The second inquiry, evaluation of the purpose of the new rule and the effect of retroactive application on the rule’s operation, presents a more difficult question. The purpose of LeClert was to recognize the community’s interest in compensation earned by a spouse during the marriage. Arguably, this purpose would be undercut if the rule were not given retroactive application. The supreme court, however, has indicated otherwise. In Barker v. Barker, the court refused to give retroactive effect to two decisions which substantially affected spouses’ property rights at the time of divorce. 93 N.M. 198, 598 P.2d 1158 (1979). The court, in Barker, refused to apply retroactively Hughes v. Hughes, 91 N.M. 339, 573 P.2d 1194 (1978), which held that the husband’s separate property acquired in Iowa was subject to the wife’s equitable interest under Iowa law. More pertinent to our case, the Barker court also refused to give retroactive effect to its decision in Copeland v. Copeland, 91 N.M. 409, 575 P.2d 99 (1978), which held that even though the benefit had not yet matured, the husband’s right to public employee pension funds was a vested property right, and was subject to a division in a divorce proceeding. Thus, if the purpose of Copeland would not be undercut by prospective application only, we see no reason why the purpose of LeClert would be frustrated by our refusal to apply the decision retroactively.

The last inquiry concerns the effect retroactive application might have on the administration of justice. To hold that LeClert can be applied retroactively would mean that non-military spouses who were divorced before that decision in 1969, as with Norris here, could seek relief from final decrees entered more than sixteen years ago. In deciding that McCarty should not be given retroactive application, the supreme court in Whenry quoted favorably from In re Marriage of Sheldon, 124 Cal.App.3d 371, 380, 177 Cal.Rptr. 380, 384 (1981):

Divorce inevitably requires old plans be abandoned, new plans made, and perceptions altered to conform to a changed reality. To permit and in fact encourage the relitigation of property interests long after the issues were supposedly settled would merely serve to re-open old wounds and create new ones. There is no guarantee that the non-service member spouse would have assets sufficient to' reimburse the service member for that portion of the pension rights which had previously been an awarded share of community property. Substantial hardship would result in cases where the nonmember relied on the property settlement in converting his or her share into non-liquid assets. Moreover, a reallocation of property interests would likely constitute sufficient “changed circumstances” to trigger a second round of relitigation involving spousal support awards [citations omitted]. We also note the immense burden on the administration of justice in our civil courts were such relitigation permitted [footnote omitted].
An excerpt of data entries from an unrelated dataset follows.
| Formula | Case | Method | Remark | Result |
|---|---|---|---|---|
| 5-layer stack of BN in Ab Bc Cb Ac Cb stacking | atomic planes listed from the bottom, A/B/C for anions and a/b/c for cations | HSE06 on r2SCAN+rVV10 geometries | not checked against measurements | mean electrostatic potential at layer 2's atoms minus layer 1's (from the bottom) 132.2 mV; mean electrostatic potential at layer 3's atoms minus layer 2's (from the bottom) 0.8 mV; mean electrostatic potential at layer 4's atoms minus layer 3's (from the bottom) -114.7 mV; mean electrostatic potential at layer 5's atoms minus layer 4's (from the bottom) 88.8 mV |
| 5-layer stack of WS2 in AbA BcB CbC BaB AcA stacking | atomic planes listed from the bottom, A/B/C for anions and a/b/c for cations | r2SCAN+rVV10 | not checked against measurements | mean electrostatic potential at layer 2's atoms minus layer 1's (from the bottom) -46.8 mV; electron transfer upward from layer 1 to layer 2 1.65 ×10¹² cm⁻²; mean electrostatic potential at layer 3's atoms minus layer 2's (from the bottom) 0.0 mV; electron transfer upward from layer 2 to layer 3 -0.05 ×10¹² cm⁻²; mean electrostatic potential at layer 4's atoms minus layer 3's (from the bottom) -55.0 mV; electron transfer upward from layer 3 to layer 4 1.68 ×10¹² cm⁻² |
Simulation summary

crystal  space group  method  formation energy from the elements [eV/atom]
RbSr2AsI2  P-6m2  PBEsol  -1.46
DFT results

Within HISS, a Va(Te)⁰ center (site 2 of 5) in HgZn5SeTe5 (Cm) (cell size N_atoms = 36) is found to have a calculated largest spacing between adjacent energy levels near the Fermi level of 1.722 eV and a calculated HOMO-LUMO energy gap ΔEHL of 1.722 eV.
tetragonal Sr5Pd intermetallic (space group P4/mmm) | LDA | volume per atom 37.8 Å3/atom
rhombohedral HfNF (space group R-3m) | r2SCAN+D3(BJ) | ΔEf -2.83 eV/atom
monoclinic gallium aluminum oxide (Ga2Al3O8) (space group C2/m), under uniaxial strain of -1.5% in the [100] direction, other dimensions fixed | SG4 | DOS near EF (about ±0.4 eV) 0.376 states/eV per atom
CoNi3Al4 (space group Pmmm) | PBEsol | computed band gap 0.00 eV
Simulation summary

- triclinic Ba2GaSnP (No. 2), neutral barium monovacancy (3-fold site), 30-atom cell, μi = μi(pure element): PBEsol E$_f$ 4.3 eV
- ScPtGaAl, (110)-oriented film, thickness: approx. 12 Å, indexing: ordered cell, substitution: Ti for outermost Sc: r2SCAN vacuum work function 3.8 eV
- Co4GaGe3 (R3), Ni substituting for Co (next to 6 Co, 1 Ga and 6 Ge), 1 in 16: PBEsol DOS within ~0.4 eV of E$_F$ 0.692 states/eV per atom, spin polarization near E$_F$ -18.26 %, M$_{tot}$ per cell 2.818 μ_B, maximum site-projected spin moment 0.249 μ_B
- ScInS$_3$, neutral Sc monovacancy in a sheet, periodic cell with 20 atoms: HSE12 M$_{tot}$ per cell 1 μ_B
- P, 2D sheet: HSE06 theoretical widest gap in the density of states around E$_F$ 1.584 eV, theoretical E$_{gap}$ (HOMO-LUMO) 1.584 eV
- Y$_2$Fe$_2$CSi$_2$ (C2/m), Ga atom occupying a Si lattice site, site fraction 1/8: r2SCAN DOS within ~0.4 eV of E$_F$ 0.430 states/eV per atom
- ordered Ba$_{0.5}$Sr$_{0.5}$Sn$_2$O$_3$ (Amm2): r2SCAN atomic volume 20 Å³ per atom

98 N.M. at 740, 652 P.2d at 1191. Although Whenry involved retroactive application of McCarty and Espinda, which precluded treatment of military retirement as community property, while the present case involves retroactive application of the rule recognizing military retirement as a community property, we believe the reasoning of Whenry applies.
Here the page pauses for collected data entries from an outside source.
## L12 Fe3Al in Pm-3m
DFT (r2SCAN) results
formation energy per atom: -0.17 eV/atom
lab value: Fe3Al (Fm-3m): formation enthalpy -78 kJ/mol, or -0.202 eV/atom (assessed experimental data)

Calculated properties

SrMg2Sb2 [P-3m1], Al substituting for Mg, 1 in 12 by r2SCAN meta-GGA (remark: doubtful) => total spin magnetic moment of the cell 0.326 Bohr magnetons, highest spin moment of any atom 0.007 Bohr magnetons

Computed values

Crystal; Symmetry; Case; Functional; Result
Ni2SiO4 olivine; -; (010) slab, terminated by a half-occupied layer of Ni, with O beneath; r2SCAN+U; "occupied surface-state level above the bulk VBM 0.33 eV; lowest empty surface level below the bottom of the conduction band 1.72 eV; mean in-plane tensile surface stress 0.4 N/m"
Gd2W4O15; P21/c; (010) slab, terminated by a half-occupied layer of O, with O, O, W, O, a half-occupied layer of O and W beneath; DFT (r2SCAN); "occupied surface-state level above the bulk VBM 0.43 eV; mean in-plane tensile surface stress 0.0 N/m"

Q: What does r2SCAN give for IrPdZnGa [F-43m]?
A: The average DOS within approximately ±0.2 eV of the Fermi level is 0.369 states/eV per atom, the Fermi velocity averaged over the Fermi surface is 6.482 10⁵ m/s, the direction-averaged Drude plasma frequency is 6.292 eV and the ⟨ρλ⟩ (orientational average) is 10.67 10⁻¹⁶ Ω m².

Q: What does PBEsol give for C4SiTi2V [#156] (-1.5% uniaxial strain along [11-20], other dimensions held)?
A: The average DOS within approximately ±0.2 eV of the Fermi level is 0.349 states/eV per atom, the E_strained − E_unstrained is 2.601 meV atom⁻¹ and the uniaxial tensile stress (negative in compression) is -4.790 GPa.

Task: estimate the TM result for Al3Ga2Sc [#115].
Answer: average DOS within approximately ±0.2 eV of the Fermi level 0.505 states/eV per atom

Q: What does optB88-vdW give for 3R-TaS2 [R3m] (+1% biaxial strain in the (0001) plane)?
A: The average DOS within approximately ±0.2 eV of the Fermi level is 0.842 states/eV per atom, the Fermi velocity averaged over the Fermi surface is 2.391 10⁵ m/s, the E_strained − E_unstrained is 2.901 meV atom⁻¹ and the mean biaxial stress (tension positive) is 2.493 GPa.

Task: estimate the vdW-DF3-opt1 result for Hf4MoPd [#123] (on the lattice of Ti4MoPd).
Answer: average DOS within approximately ±0.2 eV of the Fermi level 0.911 states/eV per atom

Q: What does WC give for IrTi2V2 [#139]?
A: The average DOS within approximately ±0.2 eV of the Fermi level is 1.013 states/eV per atom.

Task: estimate the r2SCAN result for AlB4Mo [#191] (-2.4% uniaxial strain along [1-100], other dimensions held).
Answer: average DOS within approximately ±0.2 eV of the Fermi level 0.351 states/eV per atom, E_strained − E_unstrained 9.571 meV atom⁻¹ and uniaxial tensile stress (negative in compression) -15.17 GPa

Q: What does r2SCAN+D3(BJ) give for CaZn2Al [R-3m] (on the lattice of CaCu2Al)?
A: The average DOS within approximately ±0.2 eV of the Fermi level is 0.393 states/eV per atom and the Fermi velocity averaged over the Fermi surface is 7.491 10⁵ m/s.

Q: What does WC give for Zr3Au [Pm-3n] (on the lattice of Ti3Au)?
A: The average DOS within approximately ±0.2 eV of the Fermi level is 0.889 states/eV per atom.

Task: estimate the HSE12s result for AgZn5 [#123] (on the lattice of Au5Ag).
Answer: average DOS within approximately ±0.2 eV of the Fermi level 0.295 states/eV per atom

Q: What does PBEsol give for silver copper sulfide [#194] (on the lattice of NaCuS)?
A: The average DOS within approximately ±0.2 eV of the Fermi level is 0.085 states/eV per atom.

Q: What does MS2 give for TiZnAl [P-6m2] (on the lattice of TiZnGa)?
A: The average DOS within approximately ±0.2 eV of the Fermi level is 0.422 states/eV per atom and the Fermi velocity averaged over the Fermi surface is 3.769 10⁵ m/s.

Finally, it is worth noting that Arizona, where the parties were divorced and where Saueressig was a resident (as a result of his military status) at the time, did not recognize military retirement benefits as community property until 1977. Van Loan v. Van Loan. Moreover, of equal importance, both divisions of the Arizona Court of Appeals have held that Van Loan should not be applied retroactively. Guffey v. LaChance, 127 Ariz. 140, 618 P.2d 634 (Ct.App.1980); Reed v. Reed, 124 Ariz. 384, 604 P.2d 648 (Ct.App.1979). This might explain why, in 1965, the parties, each separately represented by counsel, did not consider the retirement benefits in the property settlement agreement.

Having reached this conclusion, we reverse the judgment awarding Norris a community interest in Saueressig’s military retirement benefits. The parties shall bear their own costs of appeal.

IT IS SO ORDERED.

DONNELLY, C.J., and WOOD, J., concur.